(CBS/AP) Meryl Streep seemed to stay true to the Margaret Thatcher look at the European premiere of "The Iron Lady" on Wednesday.
The event, which took place at the British Film Institute Southbank, saw Streep walking the specially-laid blue carpet, donning a royal blue coat over a black dress. But it's not Streep's outfit that's getting all of the attention. It's the buzz surrounding a possible Academy Award nomination for her portrayal of the former British prime minister.
She's a double Oscar winner with a knack for accents, but Streep says playing Margaret Thatcher was a challenge - although her own experience helped her understand the struggles faced by Britain's first female prime minister.
"It was extremely daunting, because I'm from New Jersey," Streep said in an interview ahead of the premiere. "And yet as an outsider, I felt something of what she might have felt."

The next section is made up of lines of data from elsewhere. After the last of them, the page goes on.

Simulation summary

Calculations on Sc2O2S in #164 ((0001)-plane biaxial strain: +3%, cell clamped out of plane) with sX-LDA yield a theoretical bandgap energy of 2.92 eV.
Calculated properties

1. a-InGaZnO<sub>4</sub> (low density, 5.24 g/cc), Zn atom (neighbours O at 1.91, 2.00 and 2.14 Å; H at 1.81 Å; nearest metal Ga at 2.83 Å; 1.81 Å from the defect) at an O vacancy holding one H (charge +1; as H on metal; the missing O was bonded to 1 In, 1 Ga and 1 Zn; nearest metals Zn at 1.9 Å, In at 2.2 Å, Zn at 2.7 Å, Ga at 2.9 Å and In at 3.2 Å): LAK on r2SCAN geometries (remark: such values missed their lab check; a learned potential made the glass) ⁶⁷Zn quadrupolar coupling constant C_Q -22.1 MHz, EFG asymmetry parameter η 0.76
2. Ru(0001), with a quarter layer of O in hcp hollows (2×2), C atom (in C7H9; bonded to 3 H and C) of the adsorbed product of the step Ru(EtCp)2 → Ru(EtCp)* + EtCp*, coverage 0.99 per nm²: PBEsol ΔSCF on r2SCAN+rVV10 geometries (remark: its lab check passed, but had no case like this; the product may have lower forms; the hole is probably overscreened in this small cell) C 1s XPS peak position on a Fermi-referenced binding-energy scale calibrated with one measured line 285.22 eV
3. Co (P6<sub>3</sub>/mmc, no. 194), Ru_Co at the prismatic ⟨a⟩ edge dislocation, b = 1/3⟨11-20⟩, line direction [0001], slip plane (1-100), one defect per 8.2 Å of dislocation line: r2SCAN on RPBE geometries (remark: this method missed its lab check in other metals; this method wrongly puts fcc cobalt below hcp) segregation energy to the dislocation, sign chosen so that positive means attraction 0.59 eV
4. monoclinic ZrO2(010) between TiN(001) electrodes with 5.5 more O per nm², O atom (bonded to 5 Ti at 2.08 to 2.33 Å; 0.1 Å from the defect's centre; in the electrode's outer plane) at an N vacancy (in the electrode's outer plane) in a stack: r²SCAN (remark: one small model of the interface; includes a wider rearrangement of the stack; atoms move off their sites) q<sub>Bader</sub>(O) in the ground state -1.38 e
5. defect complex of an oxygen vacancy and an added fluorine atom near the a-HfO<sub>2</sub>/a-In<sub>3</sub>GaZn<sub>2</sub>O<sub>8</sub> heterointerface, distance from interface 1 into the amorphous In<sub>3</sub>GaZn<sub>2</sub>O<sub>8</sub>: 0.5 Å: HISS (remark: one site in one model; not checked against measurements) fluorine binding energy (positive when bound, relative to the free atom) for a charge-conserving reaction at q = +1 6.45 eV, fluorine binding energy (positive when bound, relative to the free atom) for E<sub>F</sub> at the bottom of the conduction band of amorphous In<sub>3</sub>GaZn<sub>2</sub>O<sub>8</sub> 4.93 eV
6. GaN (0001) face covered with adsorbed hydrogen, reaction NH3(g) + H* → NH2* + H2(g) (exchange with a surface group; the molecule's H atom bonds to the surface group's H atom, and the rest of the molecule stays on the surface) at a surface Ga atom, 0.75 ML H coverage, 1.05 nm² surface cell: ωB97M-V//r2SCAN+rVV10 (remark: not checked against measurements) energy barrier measured from the adsorbed state 1.77 eV, relative energy of the transition state (zero = separated reactants) -0.25 eV, reverse activation barrier measured from the adsorbed final state 0.40 eV
7. gaseous Zn(C9H16NO2)2 (C9H16NO2 has SMILES COCCCN=C(C)C=C(C)[O-]), from the crystal with space group P2/c, 2 formula units per primitive cell: rev-vdW-DF2 magnitude of the molecular dipole 0.95 D, mean Zn-O bond length 1.963 angstrom, mean Zn-N bond length 1.974 angstrom
8. F_i in a-In-Ga-Zn-O (In:Ga:Zn = 5:1:6), fluoride site in the -1 state, F–cation distances 2.20 Å (Zn), 2.21 Å (In), 2.26 Å (In), E<sub>F</sub> at the CB edge, vs. ½F<sub>2</sub>: HSE06 (relaxed in HSE06) (remark: a learned potential made the glass; not checked against measurements; one site in one model; includes a lasting rearrangement of the glass) defect formation energy, q = -1 -2.86 eV
9. fluorinated monoclinic HfO<sub>2</sub>(-111) surface at a F coverage of 18.3 nm⁻², ligand transfer F* + AlCl(CH3)2 → Cl* + AlF(CH3)2, which hands Cl to a top Hf atom (originally bonded to 5 F and 3 O; already with 1 Cl in place of as many F), 1.31 nm^2 surface supercell: r2SCAN+rVV10 (remark: the ligand ends on another atom; the starting surface has a lower form; the surface is metastable, as it has a lower form) change in zero-point energy from the separated reactants to the separated products -0.01 eV
10. amorphous SiO2 with 4.1 OH per nm², C atom (in C2H6Si; bonded to 3 H and Si; one of 2 alike) of the adsorbed product of the step O-H* + O-SiMe2(NMe2)* → (O)2SiMe2* + HNMe2 (earlier: SiMe2(NMe2)2 binds at O-H and loses NMe2 as HNMe2), coverage 0.69 per nm²: r2SCAN+rVV10 (remark: one small patch, and a learned potential made the glass; the surface is metastable, as it has a lower form; the product may have lower forms) interatomic distance between bonded C and H atoms 1.09 angstrom, interatomic distance between bonded C and Si atoms 1.85 angstrom, height h above the top non-H atom of the adsorbate-free slab 1.9 angstrom
11. the reaction CF3C(O)2CHC(O)CF2O* → CF2C(O)CHC(CF3)(O)O* + O* on Cu(111): RPBE//rev-vdW-DF2 transition-state energy relative to the adsorbed reactant 1.50 eV
12. HfZrO<sub>4</sub> (P2<sub>1</sub>, no. 4), As<sub>i</sub> center, ordered compound, μ<sub>i</sub> set to the pure elements: HSE06 (remark: a lower state may be missing; an unsure finite-size correction; not checked against measurements) formation energy (charge +5, Fermi level at VBM) -6.76 eV
13. LaZn<sub>4</sub> (Cmcm, no. 63), r²SCAN meta-GGA geometry, axes labelled b, a, c from longest to shortest: PBEsol + Boltzmann transport with a constant mean free path (remark: the same calculation in r2SCAN missed its lab check) ordinary Hall coefficient R<sub>0</sub> at 295 K in a weak field parallel to a (negative for electron-like carriers) 1.61 ×10⁻¹⁰ m³/C, normal Hall coefficient at 295 K (low field along b, negative for n-type conduction) -1.08 ×10⁻¹⁰ m³/C, low-field ordinary Hall coefficient R<sub>H</sub> at 295 K for B ∥ c -3.83 ×10⁻¹⁰ m³/C, ordinary Hall coefficient R<sub>0</sub> in the weak-field limit at 295 K, averaged over directions (negative for electron-like carriers) -1.10 ×10⁻¹⁰ m³/C
14. reaction Co(EtCp)* → Co(cyclo[C(CHCH3)CHCHCHCH])* + H* on Si-terminated CoSi2(111): rev-vdW-DF2 (remark: this method puts whole depositions too far uphill) ΔE<sub>r</sub> (each adsorbed species calculated separately) 0.11 eV
15. H⁻ formation from gaseous SiH<sub>2</sub>ClI by electron-induced ion-pair dissociation, leaving SiHClI⁺: PBE0-D3(BJ)//ωB97X-D3(BJ) (remark: not checked against measurements) 0 K thermochemical threshold energy 10.64 eV
16. amorphous In-Zn oxide (In:Zn = 1:5), Zn atom (bonded to 5 O; 3.48 Å from the defect) at an O vacancy (charge +2; the missing O was bonded to 2 In and 2 Zn; nearest metals In at 1.8 Å, Zn at 2.2 Å, Zn at 2.5 Å, In at 2.9 Å and Zn at 3.2 Å): LAK on r2SCAN geometries (remark: such values missed their lab check; a learned potential made the glass) ⁶⁷Zn quadrupolar coupling constant C_Q -22.0 MHz
17. 4H-SiC, Au<sub>i</sub> center, at the global minimum of its migration energy profile: HSE06 (remark: a rival form or path lies close; not checked against measurements) V<sub>rel</sub> (q = +1, E<sub>F</sub> = VBM) 20.9 Å^3, relaxation volume for q = +1, E<sub>F</sub> at the CBM 21.2 Å^3
18. Nb (Im-3m), jump of one solute Mo atom into a neighboring Nb vacancy, 2.86 Å jump with fractional vector 0.5, 0.5, 0.5: r²SCAN (remark: not checked against measurements) migration energy E<sub>m</sub> 0.96 eV
19. Re(0001) with 3.8 Br per nm² on its terrace, etch step *ReBr + *Br → ReBr2(g) (the Re is an adatom, and takes Br from the terrace), 1.05 nm² cell: transition-state theory on RPBE//r2SCAN+rVV10 (remark: not checked against measurements; a higher saddle may lie on the way; the products lie above the transition state) log10 k for crossing the barrier at 25 °C (k in s⁻¹) 6.0, log10 k for crossing the barrier at 250 °C (k in s⁻¹) 8.8, log10 k for crossing the barrier at 600 °C (k in s⁻¹) 10.3
20. α-Al<sub>2</sub>O<sub>3</sub> (R-3c, no. 167), Mn<sub>i</sub> center: DD-RSH-CAM (remark: a lower state may be missing; less sure for a partly filled d or f shell; the host's gap may be too wide; this method missed its lab check) (+1/-1) CTL above the VBM 8.82 eV, (+1/-1) CTL below the CBM 1.16 eV, (-1/-2) CTL above the VBM 9.19 eV, (-1/-2) CTL below the CBM 0.79 eV
21. gas-phase dissociative ionization e⁻ + AlMe2(OEt) → AlMe2⁺ + OEt + 2 e⁻: ωB97M-V//ωB97X-D3(BJ) (remark: not checked against measurements; a structure keeps a stray imaginary mode) 0 K thermochemical threshold energy 11.01 eV
22. amorphous In-Ga-Zn-O (In:Ga:Zn = 10:1:1), In atom (bonded to 5 O at 2.04 to 2.38 Å), sample 4, generated by quenching, no defect introduced: LAK on r2SCAN geometries (remark: such values missed their lab check, which had only other elements; a learned potential made the glass) ¹¹⁵In nuclear quadrupole coupling constant (C_Q) -307 MHz
23. amorphous ternary oxide containing indium and gallium in a mole ratio of 3 to 1, Ga atom (bonded to 4 O; 3.65 Å from the defect) at interstitial H (charge -1; as H on metal; nearest metals In at 1.8 Å, In at 2.0 Å, Ga at 2.4 Å, In at 2.9 Å and In at 3.5 Å): HSE06 on r2SCAN geometries (remark: such values missed their lab check; a learned potential made the glass; usually not the lowest form at this charge; includes a lasting rearrangement of the glass) ⁷¹Ga quadrupole coupling C_Q (eQV_zz/h) 22.5 MHz
24. gas-phase ion-pair formation e⁻ + PCl2(OtBu) → PCl(OtBu)⁺ + Cl⁻ + e⁻: B2GP-PLYP-D3(BJ)//ωB97X-D3(BJ) (remark: not checked against measurements) 0 K thermochemical threshold energy 6.92 eV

Streep, who won Academy Awards for "Kramer Vs. Kramer" and "Sophie's Choice," said her youthful experience as one of a handful of women at Dartmouth College in New Hampshire helped her understand Thatcher's isolation. In 1970, Streep spent a term as an exchange student at the men-only college, which became coeducational in 1972.
"There were 60 of us and 6,000 men, and I had a little flashback to that moment," Streep said. "And so a little bit of my emotional work was done for me."
Streep, 62, has been nominated for a Golden Globe and looks likely to get a 17th Oscar nomination for her spookily accurate performance as Thatcher, who led Britain from 1979 until 1990.
"The Iron Lady," directed by Phyllida Law, co-stars Jim Broadbent and Olivia Colman. It started hitting U.S. theaters in December, and opens in the U.K. on Friday.